Once rare and never tolerated, the surliness and savagery of court ruffians and gridiron gorillas has become commonplace.
The idea that the end does not justify the means – that it’s not whether you win or lose, but how you play the game — has given way to winning at all costs.
Thankfully, efforts are being made – particularly, through rulemaking and rule enforcement — to rein in the unruliness and restore the old standards of sportsmanship.
Granted, referees of the reformation must resist the temptation to be pedantic with their penalties, but reasonable scrupulosity is to be applauded if it prevents injuries and discourages childish displays of petulance and narcissism.
The legal profession seems to have undergone a similar retrogression over the same period. In this field, too, we may be witnessing a revival of the rules of right behavior, thanks to justices who expect attorneys practicing in their courtrooms to respect the law as much as they do.

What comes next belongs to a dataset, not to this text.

Calculated properties

Compound  Case  Functional  Remark  ¹⁷O quadrupolar coupling constant C_Q [MHz]
reduced-density amorphous InGaZnO4 (ρ = 5.24 g cm⁻³)  O atom (bonded to 1 In and 2 Ga; 2.87 Å from the defect) at an O vacancy holding two H (charge +2; as one H on metal and a hydroxyl; the missing O was bonded to 2 Ga and 1 Zn; nearest metals Ga at 1.9 Å, Ga at 1.9 Å, Zn at 2.6 Å, In at 3.6 Å and Ga at 3.8 Å)  HSE06 on r2SCAN geometries  such values missed their lab check; a learned potential made the glass; the sign means little, as η is near 1  -4.07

Recently, on the recommendation of the Illinois Attorney Registration & Disciplinary Commission (ARDC), our State Supreme Court disciplined several attorneys who’d taken too broad a view of their rights and privileges.

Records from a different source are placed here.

Sc₃K₃Se₂STe₃ (No. 8), -0.8% uniaxial strain along [100] by DFT (LDA) -> theoretical smallest direct gap 1.241 eV
TiHfGe₂O₈ (No. 82) by AM05 -> theoretical smallest direct gap 2.738 eV
AlIn₃O₆ (No. 146) by DFT-r2SCAN -> theoretical smallest direct gap 2.542 eV
Li₂GeMoN₄ (No. 82), -1% biaxial strain in the (001) plane by AM05 -> theoretical smallest direct gap 1.596 eV
NbTaSnO₆ (No. 8), -0.5% biaxial strain in the (001) plane by DFT-HSE06 -> theoretical smallest direct gap 3.929 eV, energy relative to the unstrained cell 0.340 meV/atom, mean in-plane stress, positive in tension -0.763 GPa
SnSrTe₂ (No. 166) by GW (G0W0 from r2SCAN) -> theoretical smallest direct gap 1.792 eV
Zn₂LiNaRb₂O₄ (No. 8) by PBE0-1/3+SOC -> theoretical smallest direct gap 4.810 eV
SnTiBa₂O₆ (No. 12), on the lattice of Ba2PbSnO6 by DD-PBE0 -> theoretical smallest direct gap 3.759 eV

Two of the worst offenders were Lawrence Hess and Bruce Alan Carr of East St. Louis and Valparaiso, Ind., respectively.
Carr helped Hess file a frivolous lawsuit against a pair of Hess’s former clients, apparently in an attempt to settle a fee dispute with a law firm Hess had worked for while representing them – and from which he’d been fired.
Carr was banned from practicing law for nine months, Hess for six. Both were ordered to reimburse the Client Protection Program Trust Fund for costs associated with the ARDC complaint against them.
The ARDC review board concluded that the suspensions were “necessary to protect the public and the integrity of the legal profession.” Exactly so.